Over the next 30 days, Bush would place 62 phone calls to government leaders and heads of state. He pressed Japan, Germany and wealthy Arab states to provide emergency assistance for Turkey, Egypt and Jordan, nations hit hard by the embargo on trading with Iraq. He called on Saudi Arabia and Venezuela to pump more oil to make up for the 4 million bbl. daily shortfall resulting from the blockade on Iraqi and Kuwaiti shipments.
But this whirlwind of diplomacy represented only half of Bush's strategy. The other half was to present Saddam with a stark choice: quit Kuwait or be driven out by military force. To that end, Bush set in motion the largest U.S. military deployment since Vietnam. It began five days after Saddam's invasion with the dispatch of 210,000 troops to Saudi Arabia, enough to deter an Iraqi onslaught.

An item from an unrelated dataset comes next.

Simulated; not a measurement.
{"material": "amorphous SiO₂/largely crystalline HfO₂ with an oxide layer of 50% Cs and 50% Nb", "family": "dipole layers between amorphous silica and largely crystalline hafnia", "design": {"dopant": "Cs", "codopant": "Nb", "share": 50}, "added_cations_1e14_per_cm2": {"Cs": 3.63, "Nb": 3.63}, "method": "Learned potentials made this structure. NEP89 quenched the two films, and PET-MAD relaxed them, and then, with every mass set to 25 u, melted the middle of the stack at 5000 K, held it at 3200 K for 4.5 ps, cooled it to 1400 K in 9 ps and then to 100 K, and relaxed it. r²SCAN at 500 eV (PAW, Γ point, dipole correction) then relaxed it for up to 12 steps, towards 0.12 eV/Å. Atoms tagged 0 stayed where the potentials put them, and those tagged 2 moved as one body. The undoped stacks' and crystalline oxides' values were calculated beforehand in the DFT code, with the same PAW files. A threshold shift is the vacuum step of a blank, which is the same stack with a layer of HfO₂, less this stack's.", "check_against_measurements": "This method missed its check: for six elements, differences between mean shifts were 0.32 V off, where 0.25 was allowed and predicting no change gives 0.44. That supports a large change's direction, and not its size. The other quantities are unchecked. No measured shift was compared for Cs. No measured shift was compared for Nb.", "limits": "There is no silicon channel, gate metal or fixed charge, and the layer was put at the interface by hand. The potentials have no explicit long-range electrostatics. PET-MAD's energies favour large dipoles more than r²SCAN's do, so it probably exaggerates differences between layers. The slab's free faces can set its gap. The melt's height is fixed by an assumed volume for each oxide, which the added thickness mostly repeats.", "note": "This is one small glass. Its step scatters from glass to glass by 0.6 to 1.2 V, depending on the layer, so only the mean of many is a prediction. A state's shares are as the DFT code divides it among the atoms, and another division would give other shares.", "zero_of_the_shifts": "The blank only adds HfO₂ to HfO₂, which should shift nothing, yet its vacuum step lies 0.26 ± 0.05 V from that of the stack with no layer, for an unknown cause. So the zero of these shifts is unsure by about that much, and those from the blank were mostly more negative than the measured ones.", "threshold_shift_of_all_cells_V": {"mean": -1.12, "standard_error": 0.103, "cells": 126, "mean_from_the_stack_with_no_layer": -0.86}, "r2SCAN": {"vacuum_step_hafnia_less_silica_eV": 0.408, "slab_gap_eV": 2.898, "highest_filled_state_shares": {"O": 0.95, "Si": 0.0, "Hf": 0.05, "Cs": 0.0, "Nb": 0.0}, "lowest_empty_state_shares": {"O": 0.36, "Si": 0.03, "Hf": 0.0, "Cs": 0.0, "Nb": 0.61}, "threshold_shift_V": -1.384, "largest_force_left_eV_per_angstrom": 0.084, "dopants": {"Cs": {"effective_coordination_number": 6.01, "oxygen_bond_angstrom": 3.153, "share_of_its_oxygens_on_Si": 0.48, "share_of_its_oxygens_on_Hf": 0.57}, "Nb": {"effective_coordination_number": 4.34, "oxygen_bond_angstrom": 1.889, "share_of_its_oxygens_on_Si": 0.22, "share_of_its_oxygens_on_Hf": 0.61}}, "Si_O_Si_bridges": 43, "oxygens_on_one_Si": 10, "O_O_bonds": 0}, "structure_from_the_learned_potentials": {"cell_angstrom": [10.5, 10.5, 30.0], "elements": "O O O O O O Si O Si Si Si O O O O O Si Si Si O O O O O O Si Si Si O O O Si O O O O Si O O O O Si O O O O Si Si O O Si Si O O Si O O O O O Si Si Si Si O O O Si O O O Si O O Hf O O Hf O Hf O O O Hf O Hf O O O O Hf O Hf Hf Hf Hf O O O O O O Hf O O O Hf O Hf O O O O Hf O O Hf Hf O O O Hf O O Hf O Hf O O O Hf Hf O O O Hf Hf O O O O Hf O O Cs Cs O O O Nb Cs O O O O O Cs Nb O Nb O O Nb O", "tags": "10111001101101000101001001100010000101111001000010001111001111100101010121112212222122111221211121121122211112112222121221122112211122122111222111111111111111111111", "positions_angstrom": [[7.912, 2.712, 9.555], [5.072, 6.774, 6.338], [4.896, 6.818, 9.724], [7.734, 5.298, 10.351], [1.073, 7.379, 12.092], [7.881, 7.636, 6.0], [1.552, 8.604, 6.343], [5.332, 9.369, 9.886], [4.042, 5.492, 9.659], [4.148, 9.952, 6.175], [9.328, 9.37, 10.26], [2.84, 5.81, 10.731], [2.979, 3.093, 6.245], [4.717, 10.1, 12.306], [3.766, 5.393, 8.067], [9.77, 1.144, 8.432], [4.413, 2.364, 6.476], [7.931, 2.635, 12.894], [8.202, 1.289, 8.836], [4.792, 4.224, 10.337], [1.189, 4.68, 7.826], [5.832, 3.13, 6.168], [2.974, 8.529, 10.801], [2.469, 7.542, 7.207], [9.342, 5.638, 5.279], [10.09, 7.876, 12.594], [4.087, 9.72, 10.848], [9.357, 4.074, 5.726], [6.7, 7.83, 8.192], [0.802, 9.751, 7.206], [1.016, 6.87, 9.524], [0.252, 5.694, 8.688], [4.373, 0.968, 5.628], [9.897, 6.681, 7.687], [2.63, 5.498, 5.744], [6.838, 7.637, 11.013], [3.447, 0.871, 8.629], [10.039, 8.071, 14.135], [8.989, 7.824, 9.825], [8.967, 3.258, 11.73], [4.196, 5.09, 13.141], [7.42, 2.819, 6.448], [1.883, 1.278, 8.446], [8.738, 2.334, 14.177], [0.444, 3.66, 5.638], [4.423, 2.023, 8.065], [1.805, 4.212, 6.37], [0.62, 0.262, 8.446], [9.532, 9.239, 11.866], [3.784, 10.035, 7.768], [9.432, 7.019, 6.147], [6.34, 7.835, 6.614], [6.872, 1.413, 12.378], [10.036, 4.622, 9.702], [5.998, 7.942, 9.646], [8.611, 7.36, 16.551], [8.34, 2.939, 5.04], [7.462, 1.465, 7.381], [8.432, 6.832, 19.123], [3.538, 0.607, 10.225], [5.407, 0.943, 12.946], [8.197, 6.79, 10.832], [7.53, 6.952, 17.708], [3.541, 6.37, 6.792], [8.438, 3.956, 7.124], [8.12, 10.416, 9.769], [2.795, 9.296, 5.47], [8.67, 3.952, 10.286], [5.598, 9.187, 6.05], [0.311, 9.813, 9.739], [0.24, 7.899, 5.603], [1.986, 7.213, 10.771], [7.793, 3.126, 22.942], [8.936, 1.335, 21.303], [2.352, 6.817, 20.915], [8.972, 8.348, 21.363], [7.792, 10.127, 22.942], [3.954, 1.372, 23.439], [6.416, 1.443, 21.061], [1.289, 6.621, 24.534], [7.836, 1.374, 24.899], [10.321, 6.623, 23.14], [10.32, 3.123, 23.142], [7.778, 2.974, 20.645], [2.584, 4.872, 24.91], [1.289, 3.121, 24.535], [3.741, 10.058, 19.104], [5.01, 3.302, 16.433], [6.346, 8.054, 17.705], [7.836, 4.874, 24.897], [6.543, 3.121, 24.529], [3.779, 8.422, 21.281], [9.206, 4.872, 23.427], [2.884, 3.203, 20.805], [5.513, 4.533, 18.504], [7.739, 10.087, 20.817], [0.143, 1.372, 24.955], [1.216, 8.535, 21.19], [0.504, 9.789, 16.285], [5.397, 1.371, 24.96], [4.012, 3.076, 19.19], [3.012, 8.235, 16.752], [1.289, 10.121, 24.535], [0.142, 4.873, 24.956], [2.543, 6.625, 22.953], [5.602, 6.358, 19.519], [10.456, 7.906, 16.061], [6.49, 4.537, 20.671], [5.239, 1.292, 19.468], [10.319, 10.121, 23.144], [3.884, 5.44, 17.392], [3.587, 1.315, 21.197], [5.067, 10.122, 23.147], [6.543, 6.62, 24.528], [2.584, 1.375, 24.911], [5.396, 8.37, 24.96], [5.156, 8.344, 19.378], [9.206, 1.372, 23.427], [0.995, 3.234, 20.397], [2.541, 3.126, 22.952], [7.794, 6.625, 22.942], [7.319, 6.408, 20.833], [1.263, 6.369, 15.828], [2.584, 8.374, 24.909], [3.956, 8.371, 23.437], [8.948, 9.808, 19.254], [10.242, 8.433, 19.738], [5.396, 4.871, 24.96], [7.835, 8.373, 24.896], [0.694, 7.803, 18.015], [2.535, 10.003, 20.772], [2.083, 9.852, 17.468], [0.142, 8.37, 24.957], [5.067, 3.121, 23.147], [6.459, 8.237, 20.966], [6.543, 10.12, 24.529], [9.207, 8.371, 23.426], [9.022, 4.812, 21.24], [6.274, 10.08, 19.416], [3.102, 7.264, 19.144], [5.068, 6.621, 23.145], [3.954, 4.871, 23.438], [2.541, 10.128, 22.953], [3.431, 5.025, 21.278], [8.342, 0.635, 16.752], [9.246, 4.314, 16.084], [4.383, 2.228, 12.667], [6.828, 3.918, 12.955], [6.94, 5.459, 17.382], [5.1, 3.938, 12.226], [1.244, 3.842, 13.049], [2.819, 1.002, 16.491], [5.451, 0.771, 17.394], [5.418, 0.748, 14.536], [9.077, 6.639, 12.17], [1.079, 5.053, 18.223], [5.319, 7.506, 14.894], [2.37, 6.457, 17.428], [0.486, 6.338, 20.371], [4.57, 1.598, 16.103], [6.574, 2.74, 18.849], [1.165, 10.159, 19.278], [10.433, 4.581, 19.679], [9.066, 3.551, 18.996]]}, "structure_after_r2SCAN": {"cell_angstrom": [10.5, 10.5, 30.0], "elements": "O O O O O O Si O Si Si Si O O O O O Si Si Si O O O O O O Si Si Si O O O Si O O O O Si O O O O Si O O O O Si Si O O Si Si O O Si O O O O O Si Si Si Si O O O Si O O O Si O O Hf O O Hf O Hf O O O Hf O Hf O O O O Hf O Hf Hf Hf Hf O O O O O O Hf O O O Hf O Hf O O O O Hf O O Hf Hf O O O Hf O O Hf O Hf O O O Hf Hf O O O Hf Hf O O O O Hf O O Cs Cs O O O Nb Cs O O O O O Cs Nb O Nb O O Nb O", "tags": "10111001101101000101001001100010000101111001000010001111001111100101010121112212222122111221211121121122211112112222121221122112211122122111222111111111111111111111", "positions_angstrom": [[7.955, 2.731, 9.54], [5.072, 6.774, 6.338], [4.799, 6.936, 9.629], [7.767, 5.342, 10.36], [1.03, 7.395, 12.081], [7.881, 7.636, 6.0], [1.552, 8.604, 6.343], [5.344, 9.417, 9.924], [4.039, 5.549, 9.668], [4.148, 9.952, 6.175], [9.35, 9.41, 10.349], [2.839, 5.868, 10.735], [2.979, 3.093, 6.245], [4.689, 10.18, 12.346], [3.766, 5.393, 8.067], [9.77, 1.144, 8.432], [4.413, 2.364, 6.476], [7.821, 2.763, 12.99], [8.202, 1.289, 8.836], [4.832, 4.322, 10.356], [1.189, 4.68, 7.826], [5.832, 3.13, 6.168], [2.954, 8.582, 10.836], [2.469, 7.542, 7.207], [9.342, 5.638, 5.279], [10.094, 7.906, 12.714], [4.092, 9.763, 10.897], [9.357, 4.074, 5.726], [6.7, 7.83, 8.192], [0.802, 9.751, 7.206], [1.018, 6.884, 9.509], [0.252, 5.694, 8.688], [4.373, 0.968, 5.628], [9.897, 6.681, 7.687], [2.63, 5.498, 5.744], [6.785, 7.616, 11.004], [3.447, 0.871, 8.629], [10.183, 7.967, 14.274], [8.993, 7.87, 9.91], [8.861, 3.323, 11.793], [4.078, 5.129, 13.147], [7.42, 2.819, 6.448], [1.883, 1.278, 8.446], [8.61, 2.464, 14.283], [0.444, 3.66, 5.638], [4.423, 2.023, 8.065], [1.805, 4.212, 6.37], [0.62, 0.262, 8.446], [9.57, 9.284, 11.962], [3.784, 10.035, 7.768], [9.432, 7.019, 6.147], [6.34, 7.835, 6.614], [6.754, 1.55, 12.462], [10.039, 4.622, 9.703], [5.975, 7.98, 9.645], [8.872, 7.139, 16.825], [8.34, 2.939, 5.04], [7.462, 1.465, 7.381], [8.701, 6.678, 19.436], [3.547, 0.624, 10.214], [5.305, 1.029, 13.058], [8.182, 6.826, 10.892], [7.808, 6.782, 18.022], [3.541, 6.37, 6.792], [8.438, 3.956, 7.124], [8.142, 10.447, 9.816], [2.795, 9.296, 5.47], [8.669, 3.973, 10.324], [5.598, 9.187, 6.05], [0.316, 9.835, 9.76], [0.24, 7.899, 5.603], [1.968, 7.258, 10.776], [8.06, 2.999, 23.284], [9.201, 1.214, 21.633], [2.632, 6.691, 21.266], [9.232, 8.186, 21.681], [8.059, 10.0, 23.285], [4.221, 1.245, 23.782], [6.666, 1.305, 21.365], [1.556, 6.494, 24.877], [8.103, 1.247, 25.242], [10.588, 6.496, 23.483], [10.587, 2.996, 23.485], [8.03, 2.837, 21.0], [2.85, 4.745, 25.253], [1.556, 2.994, 24.877], [4.003, 9.918, 19.418], [5.081, 3.224, 16.697], [6.644, 7.91, 18.026], [8.103, 4.746, 25.24], [6.81, 2.994, 24.871], [4.051, 8.294, 21.6], [9.473, 4.745, 23.769], [3.137, 3.071, 21.172], [5.754, 4.432, 18.951], [8.001, 9.967, 21.137], [0.41, 1.245, 25.297], [1.485, 8.404, 21.537], [0.774, 9.609, 16.474], [5.664, 1.244, 25.303], [4.275, 2.974, 19.556], [3.257, 8.091, 17.047], [1.556, 9.994, 24.877], [0.409, 4.746, 25.299], [2.81, 6.498, 23.296], [5.849, 6.268, 19.887], [10.685, 7.747, 16.257], [6.76, 4.433, 20.989], [5.486, 1.171, 19.76], [10.586, 9.994, 23.486], [4.085, 5.342, 17.788], [3.849, 1.178, 21.521], [5.334, 9.994, 23.49], [6.81, 6.493, 24.87], [2.851, 1.248, 25.254], [5.663, 8.243, 25.302], [5.431, 8.248, 19.69], [9.473, 1.245, 23.77], [1.272, 3.138, 20.696], [2.808, 2.999, 23.294], [8.061, 6.498, 23.284], [7.607, 6.32, 21.186], [1.512, 6.26, 16.061], [2.851, 8.247, 25.251], [4.223, 8.244, 23.78], [9.218, 9.662, 19.589], [10.524, 8.292, 20.069], [5.663, 4.744, 25.302], [8.102, 8.246, 25.239], [0.891, 7.703, 18.244], [2.802, 9.868, 21.104], [2.282, 9.688, 17.776], [0.409, 8.243, 25.299], [5.334, 2.994, 23.49], [6.733, 8.153, 21.269], [6.81, 9.993, 24.872], [9.474, 8.244, 23.769], [9.292, 4.713, 21.576], [6.562, 9.98, 19.678], [3.285, 7.167, 19.456], [5.335, 6.494, 23.488], [4.221, 4.744, 23.781], [2.808, 10.001, 23.295], [3.702, 4.896, 21.605], [8.371, 0.125, 17.012], [9.391, 3.892, 16.552], [4.263, 2.278, 12.708], [6.72, 4.053, 13.027], [7.156, 5.304, 17.731], [5.003, 3.968, 12.268], [1.077, 4.449, 13.501], [2.955, 0.918, 16.924], [5.637, 0.709, 17.638], [5.305, 0.832, 14.642], [9.015, 6.724, 12.267], [1.235, 4.946, 18.487], [5.507, 6.755, 15.395], [2.571, 6.355, 17.753], [0.782, 6.211, 20.683], [4.664, 1.525, 16.394], [6.816, 2.629, 19.171], [1.422, 9.988, 19.601], [10.676, 4.467, 19.999], [9.31, 3.403, 19.376]]}, "run_times": ["melt and quench of 2 cells with the learned potential PET-MAD, 64 runs (164 atoms): 2,175 to 7,073 s each on 4 vCPUs (AMD EPYC, Intel Xeon).", "r²SCAN relaxation, 127 runs (164 atoms): 113 to 1,420 s each on 16 vCPUs (AMD EPYC, Intel Xeon).", "HSE06 single point, 4 runs (164 atoms): 481 to 994 s each on 16 vCPUs (AMD EPYC, Intel Xeon)."]}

Once Bush had vowed to liberate Kuwait, General Powell urged him to deploy a force so massive that if war became necessary, it could be fought all out and won quickly, unlike Vietnam. By November, Bush had authorized a doubling of the force to 430,000, giving him the capacity to go on the offensive if Saddam refused to meet the Jan. 15 deadline set by the U.N. for Iraq to quit Kuwait.
Bush also learned a valuable lesson from Jimmy Carter's obsession with the U.S. hostages seized by Iranian students in 1979. Determined not to repeat that mistake, Bush deliberately downplayed Saddam's holding of 3,000 Americans, some of whom were placed at key military installations as "human shields" against American attack. Bush repeatedly insisted that he would not be deterred from military action by the hostages' fate. In early December his stern stance produced results. Saddam released his captives, apparently convinced that his "foreign guests" would not forestall a U.S. offensive and that releasing them might reap a propaganda benefit.
Muddling the Message
Despite his virtuosity in welding the international alliance, Bush has stumbled in explaining his strategy to his countrymen. He has consistently and clearly spelled out four goals: complete Iraqi withdrawal, restoration of Kuwait's government, protection of American citizens abroad and creation of regional stability. But in explaining his strategy and tactics for attaining those goals, Bush has been halting, ineffective and less than candid. He has particularly left doubts about why the wealthiest allies are contributing so little to this crusade, about his sudden rush to use force if Iraq does not comply with the U.N.'s demands by Jan. 15, and about what sort of peaceful settlement, if any, the U.S. would accept with Iraq.
At times, Bush has likened Saddam to Hitler and claimed Iraq is on the brink of obtaining nuclear weapons. (The consensus of Bush's intelligence experts is that an Iraqi nuclear weapon is about five years away.) Such belligerent talk suggests that Bush, despite his public statements, would not be satisfied with an Iraqi retreat but would seek to destroy Saddam's ability to threaten his neighbors by obliterating his arsenal.